I liken it to a stick pusher in terms of its criticality. On aircraft I’ve flown fitted with a stick pusher, the system relied on two AoA vanes to activate. If the pusher became unserviceable for some reason, eg a damaged AoA vane, then you continued the flight knowing that the system was broken. The checklist had something like “don’t stall” as a note, well you’d never do that intentionally anyway.
It’s different to a FBW aircraft that has computers with full authority over the flight controls that rely on AoA data. In that case you need a more robust voting system because the system is more critical.
You talk about “computers” and what the computers will and won’t let the pilots do. My point is that the “computers” you talk about don’t exist, at least not in the way you imagine. I am saying that the feel system can in fact create pressures the pilots can’t handle.*
Are you guessing “no” or do you know what the manual says?
Yep they should’ve. We know that now.
You are mostly correct that if they had trimmed to a reasonable setting before disconnecting the electric trim things would have gone a lot better for them. Now consider the time, relaxed environment, and knowledge you have, post accident, that has enabled you to come to that conclusion. Compare that with the time, environment, and knowledge of MCAS crashes this crew had.
We are talking about the failure of a system that up until a few months ago no pilot knew existed. There is no emergency procedure for it, just one for a similar but critically different failure that Boeing decided was good enough in the mean time. These pilots never had a chance to train for this because no one knew about it. They will have trained for trim runaway and had been told to use the trim runaway procedure in lieu of a dedicated MCAS procedure but what they presumably hadn’t been told is that the trim runaway procedure alone is not enough.
Whether or not the pressure is more than the pilots can handle depends on their strength. It can certainly take both pilots pulling to overcome the forces though.
I have re-read the changes to the manual put out by Boeing after the Lion Air crash and they do essentially say in long form to do as Magiver has suggested.

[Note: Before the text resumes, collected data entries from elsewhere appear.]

## ZnO-doped GeO2 glass (11 mol% ZnO)
r2SCAN meta-GGA results
remark: a learned potential made the glass
static dielectric constant: 6.50

## HfO2-Y2O3-MgO-Al2O3 glass (molar ratio 70.9:10.9:14.9:3.4)
r2SCAN+rVV10 results
remark: a learned potential made the glass
mass density ρm: 7.753 g/cm3
tensile modulus: 141 GPa
avg. CN of cations: 6.05
average nearest-neighbor bond length: 2.124 Å
formation energy: -3.66 eV/atom

## Al2O3-Y2O3-ZrO2 glass (molar ratio 52.2:24.8:23)
r2SCAN with HSE06's shift results
remark: a learned potential made the glass
calculated Tauc gap: 5.61 eV
refractive index at a wavelength of 633 nm: 1.836

## Y2O3-Ta2O5-TiO2 glass (molar ratio 56.1:30.8:13.1)
r2SCAN+rVV10 results
remark: a learned potential made the glass
mass density ρm: 6.334 g/cm3
tensile modulus: 112 GPa
avg. CN of cations: 6.36
average nearest-neighbor bond length: 2.193 Å
formation energy: -3.56 eV/atom

## amorphous Sn44Al32In24 oxide
r2SCAN with HSE06's shift results
remark: a learned potential made the glass
calculated Tauc gap: 2.84 eV
refractive index at a wavelength of 633 nm: 1.958

## SnO2-In2O3-SiO2 glass (molar ratio 59.6:17:23.4)
r2SCAN meta-GGA results
remark: a learned potential made the glass
static dielectric constant: 12.5

## amorphous Si51La30Zr19 oxynitride with 35% N
r2SCAN+rVV10 results
remark: a learned potential made the glass
mass density ρm: 4.601 g/cm3
tensile modulus: 103 GPa
avg. CN of cations: 5.27
average nearest-neighbor bond length: 2.130 Å
formation energy: -2.66 eV/atom

## La2O3-ZrO2-MgO-HfO2 glass (molar ratio 19:34.5:25:21.4)
r2SCAN meta-GGA results
remark: a learned potential made the glass
static dielectric constant: 21.4

## In2O3-Al2O3-ZnO glass (molar ratio 57.1:21.4:21.4)
r2SCAN with HSE06's shift results
remark: a learned potential made the glass
refractive index at a wavelength of 633 nm: 2.024

## ZnO-SiO2-SnO2-In2O3 glass (molar ratio 53.4:28.3:13.6:4.7)
r2SCAN with HSE06's shift results
remark: a learned potential made the glass
refractive index at a wavelength of 633 nm: 1.846

## ZnO-In2O3-WO3-SnO2 glass (molar ratio 45:18.3:23.7:13)
r2SCAN with HSE06's shift results
remark: a learned potential made the glass
calculated Tauc gap: 3.47 eV
refractive index at a wavelength of 633 nm: 2.077

## Ge32Te28Se22As18 glass
r2SCAN with HSE06's shift results
remark: a learned potential made the glass; this method failed a lab check: Tauc gap, between like materials
calculated Tauc gap: 0.694 eV

## Ni58N18Pd18P6 glass
r2SCAN meta-GGA results
remark: a learned potential made the glass
mass density ρm: 8.419 g/cm3
average CN: 10.3
average nearest-neighbor bond length: 2.463 Å
formation energy: 0.0294 eV/atom

## In2O3-GeO2-Ga2O3 glass (molar ratio 50:46.2:3.8)
r2SCAN with HSE06's shift results
remark: a learned potential made the glass
refractive index at a wavelength of 633 nm: 2.011

## Al0.51La0.37Ba0.12O0.84N0.4 glass
r2SCAN+rVV10 results
remark: a learned potential made the glass
mass density ρm: 4.873 g/cm3
tensile modulus: 91.2 GPa
avg. CN of cations: 5.17
average nearest-neighbor bond length: 2.284 Å
formation energy: -2.71 eV/atom

## amorphous Si83La12Ti5 oxide
r2SCAN+rVV10 results
remark: a learned potential made the glass
mass density ρm: 2.871 g/cm3
tensile modulus: 66.3 GPa
avg. CN of cations: 4.27
average nearest-neighbor bond length: 1.778 Å
formation energy: -3.08 eV/atom

## Y2O3-HfO2-ZrO2 glass (molar ratio 24.2:38.5:37.3)
r2SCAN meta-GGA results
remark: a learned potential made the glass
static dielectric constant: 22.2

## Se50Te35Ge15 glass
r2SCAN+rVV10 results
remark: a learned potential made the glass
mass density ρm: 4.802 g/cm3
tensile modulus: 15.1 GPa
average CN: 2.36
average nearest-neighbor bond length: 2.512 Å
formation energy: -0.0378 eV/atom

## Te36Sb34Se30 glass
r2SCAN+rVV10 results
remark: a learned potential made the glass
mass density ρm: 5.607 g/cm3
tensile modulus: 21.1 GPa
average CN: 2.57
average nearest-neighbor bond length: 2.775 Å
formation energy: -0.0743 eV/atom

## amorphous Sb27In15Se58
r2SCAN with HSE06's shift results
remark: a learned potential made the glass; this method failed a lab check: Tauc gap, between like materials
calculated Tauc gap: 1.26 eV

## Fe66B34 glass
r2SCAN meta-GGA results
remark: a learned potential made the glass
mass density ρm: 7.085 g/cm3
average CN: 12.0
average nearest-neighbor bond length: 2.388 Å
formation energy: -0.0525 eV/atom

## Se40As31Ga29 glass
r2SCAN with HSE06's shift results
remark: a learned potential made the glass
refractive index at a wavelength of 1550 nm: 2.928

## amorphous Zn60Ga28In12 oxide
r2SCAN+rVV10 results
remark: a learned potential made the glass
mass density ρm: 5.648 g/cm3
tensile modulus: 94.5 GPa
avg. CN of cations: 4.44
average nearest-neighbor bond length: 1.982 Å
formation energy: -1.72 eV/atom

## Si0.92H0.08 glass (density 2.230 g/cm³)
r2SCAN+rVV10 results
remark: a learned potential made the glass
tensile modulus: 105 GPa
average nearest-neighbor bond length: 2.353 Å
formation energy: 0.261 eV/atom
P: 0.35 GPa

## Si0.59B0.41O0.68N0.74 glass
r2SCAN with HSE06's shift results
remark: a learned potential made the glass
calculated Tauc gap: 5.20 eV
refractive index at a wavelength of 633 nm: 1.729

## Al2O3-HfO2 glass (molar ratio 53.8:46.2)
r2SCAN+rVV10 results
remark: a learned potential made the glass
mass density ρm: 5.486 g/cm3
tensile modulus: 153 GPa
avg. CN of cations: 5.11
average nearest-neighbor bond length: 1.920 Å
formation energy: -3.38 eV/atom

## SiO2-P2O5-ZrO2 glass (molar ratio 64.7:17.6:17.6)
r2SCAN with HSE06's shift results
remark: a learned potential made the glass
calculated Tauc gap: 6.18 eV
refractive index at a wavelength of 633 nm: 1.570

## Hf0.67Si0.23Al0.1O1.19N0.51 glass
r2SCAN+rVV10 results
remark: a learned potential made the glass
mass density ρm: 7.851 g/cm3
tensile modulus: 155 GPa
avg. CN of cations: 5.46
average nearest-neighbor bond length: 2.025 Å
formation energy: -2.87 eV/atom

## Hf0.53Zr0.47O2 glass
r2SCAN with HSE06's shift results
remark: a learned potential made the glass
calculated Tauc gap: 5.16 eV
refractive index at a wavelength of 633 nm: 2.145

## amorphous Ge23Sb11Se66
r2SCAN+rVV10 results
remark: a learned potential made the glass
mass density ρm: 4.402 g/cm3
tensile modulus: 15.8 GPa
average CN: 2.58
average nearest-neighbor bond length: 2.443 Å
formation energy: -0.196 eV/atom

## SiO2-CaO glass (molar ratio 62:38)
r2SCAN+rVV10 results
remark: a learned potential made the glass
mass density ρm: 2.703 g/cm3
tensile modulus: 70.1 GPa
avg. CN of cations: 4.84
average nearest-neighbor bond length: 2.007 Å
formation energy: -3.14 eV/atom

## Se29Sb28Te27Ge16 glass
r2SCAN with HSE06's shift results
remark: a learned potential made the glass; this method failed a lab check: Tauc gap, between like materials
calculated Tauc gap: 0.774 eV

But that just raises the question, if they used the electric trim a few times prior to disconnecting, why didn’t they trim all of the forces out? Is it difficult to use the trim while the stick shaker is going? What human factors came into play that prevented the pilot from continuing to trim up?
This is my concern about the “pilot error” argument.
If the cockpit warning systems are operating correctly, and there are a wide variety of warnings bring given simultaneously, is it fair to the pilots to say they didn’t understand all the multiple warnings?
I say this as someone with absolutely no pilot experience or knowledge, trying to understand the various technical arguments being made here (thanks, all!)
But at some point, if all the warnings and inputs are overwhelming, is it really realistic to expect the pilots to figure out it all out in a few seconds or minutes? And to blame them for the crash, if the manufacturer has created an “overload” situation that no-one can reasonably be expected to handle?
Indeed. How else to explain two crashes by two crews only months apart with highly similar, if not identical, terminal flight control problems.
Unless pilot error at this level is a common occurrence, the very fact that it happened twice would seem to be evidence that it can’t just be pilot error. It’s far more likely to be something independent of the pilots.
I think it’s the case that pilot error is not all or nothing. It is inevitable that some errors are made. The question to ask is “are the design and procedures sufficiently tolerant of errors?”